Crossen describes Pope Alexander IV as “ungodly rich,” and so he was.  He used the Vatican to build a vast family fortune, and in so doing laid the groundwork for the Protestant Reformation.

We meet John Law, who in the early 1700s convinced France to adopt paper currency.  That led to a vast bubble that in the end bankrupted France.  And we meet Richard Arkwright, who around 1750 basically invented the factory system.  We meet Howqua, a Chinese businessman of the 1800s who with the assistance of his government, controlled much of Western trade with China.  Again, he profited by taking a bit of every transaction.

We meet Hetty Green, the “witch of Wall Street,” who was a notorious miser, started merely rich and became extremely wealthy, and was as tough an opponent as any in the days of Commodore Vanderbilt, Jay Gould and others.   Just how rich she became is illustrated by one vignette:  In 1905 she personally lent the City of New York $4.5 million at 4% interest, undercutting the banks rate by a fraction of a percent.  (She never borrowed.)

The book concludes with Bill Gates, but uses him — reportedly the richest man in the U.S. when the book was written — to illustrate how hard it is to say with any certainty who is the richest person today, or, for that matter, which one of those Crossen profiles, was  richest of all time.

Not only is the book an exceptional history lesson, but it does in fact point toward ways of becoming rich.  One way is to simply take a small sliver of every transaction, which is essentially what all wholesalers do.  (It didn’t take me long, when I first started covering the alcohol beverage business, to learn that wholesalers could be very, very wealthy — even though they protested loudly that theirs was a business of nickles and dimes.)

The other key is to be in the right place at the right time.  The people Crossen profiles also had many similar personal qualities.  Some, Crossen notes, were admirable:  courage, fortitude, creativity, wit and confidence.  But some were less desirable — ruthlessness, egotism, elitism, and crassness.

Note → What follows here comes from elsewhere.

Computed values

When GeBiTe$_{3}$ (R$\bar{3}$) (uniaxial strain ∥ [1$\bar{1}$00]: +4.5%) is calculated with DFT-LDA, the volume is 32.2 Å³ per atom.

When CsRbH$_{2}$Cl$_{4}$ (I422) is calculated with WC (remark: without LO-TO splitting), the highest zone-center phonon is 1184 cm⁻¹.

We ran HSE06 hybrid DFT on Zn$_{2}$NiSi (P6$_{3}$/mmc) and found that its theoretical band gap is 0.00 eV.

We ran r2SCAN meta-GGA on MnCd$_{3}$Te$_{4}$ (P$\bar{4}$3m) (remark: not the ground state) and found that its formation energy is -0.57 eV per atom.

Crossen concludes by noting that “except for Bill Gates, no matter how rich a person is, there will always be someone richer.  And if the past millennium is a guide to the next one, before long even Gates will be displaced as the world’s richest person by a creative, ambitious and lucky person who can see the future.”

And that, it seems to me, sums up the matter:  To be rich, one has to be creative, ambitious and lucky.  But none of that counts unless one can also see the future.  All the great fortunes were built by people who could see the future — whether it was JP Morgan, who saw how financing corporations (and taking a tiny sliver of the spread between the cost of money and what it could be lent at) could lead to wealth, to Commodore Vanderbilt who saw how linking railroads across the nation could speed commerce, to John D. Rockefeller, who saw how oil could become key to the future, to Andrew Mellon, a Pittsburgh banker whose backing created giant enterprises included aluminum, industrial abrasives , and coke.

We’ve seen the same thing in the beverage business:  George Garvin Brown recognized the opportunity to bottle and brand whiskey, creating Brown-Forman; Adolphus Busch recognized not only the appeal of a consistent lager but how aggressive marketing could let it go nationwide and become “the King of Beers,” as well as Ernest and Julio Gallo who recognized the opportunity that came with the end of Prohibition.  While Gallo started the E&J Gallo winery in Modesto, Calif., other men at the same time used their own muscles and trucks to build distributorships that would take those beers, wines and spirits to retailers.

This is a book that is worth keeping, and reading and rereading.  At a time when the nation’s economy is strangled because the “best and brightest” seek quick riches on Wall Street and K Street, this is the book that should be required reading in every business school in the country.